__Required tasks__:
**A)** For the job posting below, decide whether each statement agrees with it, answering yes or no and quoting the words that settle it. (i) At least five years of DevOps or cloud infrastructure experience is a must-have. (ii) A bachelor's degree is a must-have. (iii) The job is fully remote.
**B)** List every item under the "Nice-to-haves" heading in the job posting below.

__Selected passage__:
□ □ □ □ □ □ □
Senior DevOps Engineer - AWS, Python - Advertising Services market

5+ years
Long-term (40h)
Advertising Services
Full Remote
AWS
Python
Terraform
Docker
CI/CD

Requirements

Must-haves

  • 5+ years of DevOps or cloud infrastructure experience
  • Experience with AWS services (e.g. CDK, Lambda, EC2, S3, SageMaker, CloudWatch)
  • Proficiency with Python for scripting and infrastructure automation
  • Experience with Infrastructure as Code (e.g. Terraform, CloudFormation)
  • Hands-on experience with Docker
  • Experience with CI/CD pipeline creation and maintenance
  • Strong communication skills in both spoken and written English

Nice-to-haves

  • Startup experience
  • AWS certifications (e.g. DevOps Engineer, Solutions Architect, Machine Learning Specialty)
  • Background in software engineering or ML/AI infrastructure
  • Bachelor's Degree in Computer Engineering, Computer Science, or equivalent

What you will work on

  • Develop and manage scalable infrastructure and deployment workflows in AWS for data and machine learning applications
  • Build cloud-native systems with a focus on infrastructure as code, containerization, and CI/CD automation
  • Author infrastructure using AWS CDK with strong proficiency in AWS services and Python
  • Support ML workflows by integrating services like SageMaker and contributing to model operations infrastructure

Infrastructure Development & Automation:

  • Design, provision, and manage infrastructure in AWS using CDK and CloudFormation
  • Build secure, scalable, and cost-effective environments for machine learning and analytics workloads
  • Operate cloud-native services (e.g. EC2, ECS, Lambda, S3, RDS, SageMaker, Bedrock)
□ □ □ □ □ □ □
__Given information__:
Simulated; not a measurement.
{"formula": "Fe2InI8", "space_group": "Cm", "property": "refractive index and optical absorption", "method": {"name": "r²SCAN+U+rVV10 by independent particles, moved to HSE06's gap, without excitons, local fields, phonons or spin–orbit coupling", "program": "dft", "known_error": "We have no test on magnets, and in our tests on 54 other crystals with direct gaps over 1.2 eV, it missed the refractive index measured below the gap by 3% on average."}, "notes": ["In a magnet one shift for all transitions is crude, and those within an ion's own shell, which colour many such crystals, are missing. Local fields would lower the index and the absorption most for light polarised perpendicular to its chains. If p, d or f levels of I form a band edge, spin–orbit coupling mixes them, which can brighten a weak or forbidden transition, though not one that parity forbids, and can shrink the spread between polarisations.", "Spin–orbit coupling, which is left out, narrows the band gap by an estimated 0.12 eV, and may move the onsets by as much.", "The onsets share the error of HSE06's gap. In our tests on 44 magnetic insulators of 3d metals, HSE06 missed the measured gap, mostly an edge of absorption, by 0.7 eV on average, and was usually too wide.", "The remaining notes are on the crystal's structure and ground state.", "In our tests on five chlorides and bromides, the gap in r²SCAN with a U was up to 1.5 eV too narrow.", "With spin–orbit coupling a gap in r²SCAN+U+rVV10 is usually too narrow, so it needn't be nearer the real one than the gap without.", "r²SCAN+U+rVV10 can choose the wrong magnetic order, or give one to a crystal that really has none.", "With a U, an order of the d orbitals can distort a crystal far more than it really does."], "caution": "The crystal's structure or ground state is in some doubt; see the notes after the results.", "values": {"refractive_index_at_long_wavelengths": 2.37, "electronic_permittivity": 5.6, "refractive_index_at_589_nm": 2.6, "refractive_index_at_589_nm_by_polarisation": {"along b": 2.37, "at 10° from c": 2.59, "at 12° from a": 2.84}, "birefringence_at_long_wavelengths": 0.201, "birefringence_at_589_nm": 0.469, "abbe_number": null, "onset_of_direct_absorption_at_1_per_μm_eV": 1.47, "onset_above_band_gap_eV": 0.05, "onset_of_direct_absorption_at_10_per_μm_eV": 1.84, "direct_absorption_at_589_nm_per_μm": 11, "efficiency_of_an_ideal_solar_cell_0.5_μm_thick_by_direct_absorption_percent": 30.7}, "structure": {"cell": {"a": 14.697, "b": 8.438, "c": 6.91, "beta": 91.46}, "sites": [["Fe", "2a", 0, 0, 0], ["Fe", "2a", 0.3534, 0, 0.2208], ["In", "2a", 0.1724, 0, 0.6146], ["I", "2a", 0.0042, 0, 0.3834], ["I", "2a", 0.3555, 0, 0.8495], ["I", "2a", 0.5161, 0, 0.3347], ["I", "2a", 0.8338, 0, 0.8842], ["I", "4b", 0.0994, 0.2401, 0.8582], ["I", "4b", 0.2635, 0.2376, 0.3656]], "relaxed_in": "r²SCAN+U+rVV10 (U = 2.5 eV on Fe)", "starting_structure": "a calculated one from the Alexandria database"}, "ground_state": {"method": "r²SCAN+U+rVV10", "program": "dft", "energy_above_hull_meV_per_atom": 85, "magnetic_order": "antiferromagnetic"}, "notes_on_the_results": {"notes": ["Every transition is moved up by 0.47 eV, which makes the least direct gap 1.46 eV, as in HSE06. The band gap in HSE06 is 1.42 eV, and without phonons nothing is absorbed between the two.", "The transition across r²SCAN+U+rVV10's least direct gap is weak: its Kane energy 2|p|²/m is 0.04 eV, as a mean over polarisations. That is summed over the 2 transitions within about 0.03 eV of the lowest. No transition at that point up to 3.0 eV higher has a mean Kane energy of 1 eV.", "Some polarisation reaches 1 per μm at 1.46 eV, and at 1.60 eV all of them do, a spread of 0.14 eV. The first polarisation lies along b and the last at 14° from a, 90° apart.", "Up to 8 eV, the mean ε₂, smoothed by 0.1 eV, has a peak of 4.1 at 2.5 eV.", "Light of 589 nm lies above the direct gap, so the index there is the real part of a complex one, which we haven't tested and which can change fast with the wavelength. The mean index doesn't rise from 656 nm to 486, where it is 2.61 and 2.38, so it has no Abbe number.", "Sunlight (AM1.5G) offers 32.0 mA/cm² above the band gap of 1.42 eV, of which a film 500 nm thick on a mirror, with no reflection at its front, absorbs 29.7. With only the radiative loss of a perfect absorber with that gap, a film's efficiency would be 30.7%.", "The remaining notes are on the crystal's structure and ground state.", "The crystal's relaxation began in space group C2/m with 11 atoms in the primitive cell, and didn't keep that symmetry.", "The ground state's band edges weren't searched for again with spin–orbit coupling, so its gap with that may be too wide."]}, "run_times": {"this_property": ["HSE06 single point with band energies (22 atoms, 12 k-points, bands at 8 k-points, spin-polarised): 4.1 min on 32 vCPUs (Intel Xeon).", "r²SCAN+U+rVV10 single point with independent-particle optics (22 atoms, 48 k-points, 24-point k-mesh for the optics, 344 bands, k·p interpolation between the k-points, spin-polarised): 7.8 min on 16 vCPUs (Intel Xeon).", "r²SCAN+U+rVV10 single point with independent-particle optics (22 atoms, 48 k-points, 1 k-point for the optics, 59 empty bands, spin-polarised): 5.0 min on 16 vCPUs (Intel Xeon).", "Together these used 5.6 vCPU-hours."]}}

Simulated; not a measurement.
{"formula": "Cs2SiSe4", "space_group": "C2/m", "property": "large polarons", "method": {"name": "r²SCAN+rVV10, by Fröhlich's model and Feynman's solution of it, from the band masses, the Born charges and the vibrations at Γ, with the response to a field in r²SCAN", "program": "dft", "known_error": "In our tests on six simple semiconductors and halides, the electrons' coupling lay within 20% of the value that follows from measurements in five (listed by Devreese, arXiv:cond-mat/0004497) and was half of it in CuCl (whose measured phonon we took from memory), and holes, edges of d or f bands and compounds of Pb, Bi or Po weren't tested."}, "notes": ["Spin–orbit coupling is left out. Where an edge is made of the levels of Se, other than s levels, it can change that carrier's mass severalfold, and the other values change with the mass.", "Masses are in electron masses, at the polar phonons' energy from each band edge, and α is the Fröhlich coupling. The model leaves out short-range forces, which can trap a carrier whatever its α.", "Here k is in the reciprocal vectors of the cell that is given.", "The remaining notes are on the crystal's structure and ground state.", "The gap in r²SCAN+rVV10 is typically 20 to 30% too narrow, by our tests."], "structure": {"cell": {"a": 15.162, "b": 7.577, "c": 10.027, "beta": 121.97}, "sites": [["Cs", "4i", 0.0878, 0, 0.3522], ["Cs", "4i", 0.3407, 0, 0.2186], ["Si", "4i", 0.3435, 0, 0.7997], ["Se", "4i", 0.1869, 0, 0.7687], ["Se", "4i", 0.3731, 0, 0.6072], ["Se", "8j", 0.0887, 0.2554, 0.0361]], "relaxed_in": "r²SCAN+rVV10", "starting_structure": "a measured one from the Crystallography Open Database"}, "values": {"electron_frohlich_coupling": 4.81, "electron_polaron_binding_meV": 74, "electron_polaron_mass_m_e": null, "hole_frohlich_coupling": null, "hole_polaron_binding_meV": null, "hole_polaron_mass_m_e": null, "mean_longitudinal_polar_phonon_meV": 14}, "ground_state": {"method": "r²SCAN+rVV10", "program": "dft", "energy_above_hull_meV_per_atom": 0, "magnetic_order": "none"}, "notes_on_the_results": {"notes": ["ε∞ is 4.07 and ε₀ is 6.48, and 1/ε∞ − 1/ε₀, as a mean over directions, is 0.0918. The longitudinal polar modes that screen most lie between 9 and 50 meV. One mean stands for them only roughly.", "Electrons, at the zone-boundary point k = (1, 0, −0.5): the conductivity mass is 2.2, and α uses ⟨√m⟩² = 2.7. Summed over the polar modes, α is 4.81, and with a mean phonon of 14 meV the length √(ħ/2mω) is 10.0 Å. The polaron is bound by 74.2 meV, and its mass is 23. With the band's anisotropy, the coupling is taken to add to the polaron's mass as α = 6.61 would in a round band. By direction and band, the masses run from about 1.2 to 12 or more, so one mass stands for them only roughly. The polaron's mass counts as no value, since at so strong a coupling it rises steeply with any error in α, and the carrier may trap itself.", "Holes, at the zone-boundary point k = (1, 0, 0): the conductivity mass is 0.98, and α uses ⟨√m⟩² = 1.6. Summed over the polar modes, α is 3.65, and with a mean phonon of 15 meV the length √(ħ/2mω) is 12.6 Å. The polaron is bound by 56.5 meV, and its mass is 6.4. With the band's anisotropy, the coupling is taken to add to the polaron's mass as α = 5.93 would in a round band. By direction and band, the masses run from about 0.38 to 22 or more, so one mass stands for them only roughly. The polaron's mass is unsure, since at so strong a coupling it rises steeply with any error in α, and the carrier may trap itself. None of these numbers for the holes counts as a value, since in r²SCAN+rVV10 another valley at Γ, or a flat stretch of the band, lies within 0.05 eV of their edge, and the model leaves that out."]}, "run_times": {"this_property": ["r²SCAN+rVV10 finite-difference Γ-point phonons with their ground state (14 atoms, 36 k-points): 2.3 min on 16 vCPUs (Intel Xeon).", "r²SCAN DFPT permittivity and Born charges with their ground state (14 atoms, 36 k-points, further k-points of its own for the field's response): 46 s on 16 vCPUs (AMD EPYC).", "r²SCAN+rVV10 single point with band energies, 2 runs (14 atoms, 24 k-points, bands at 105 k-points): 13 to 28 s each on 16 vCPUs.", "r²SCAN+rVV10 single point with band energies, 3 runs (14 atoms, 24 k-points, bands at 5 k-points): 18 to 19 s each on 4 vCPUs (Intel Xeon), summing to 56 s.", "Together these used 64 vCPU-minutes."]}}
□ □ □ □ □ □ □
__Task-by-task answers__:
**A)**
(i) Yes: "5+ years of DevOps or cloud infrastructure experience" is listed under "Must-haves".
(ii) No: "Bachelor's Degree in Computer Engineering, Computer Science, or equivalent" is listed under "Nice-to-haves".
(iii) Yes: "Full Remote".

**B)**
- Startup experience
- AWS certifications (e.g. DevOps Engineer, Solutions Architect, Machine Learning Specialty)
- Background in software engineering or ML/AI infrastructure
- Bachelor's Degree in Computer Engineering, Computer Science, or equivalent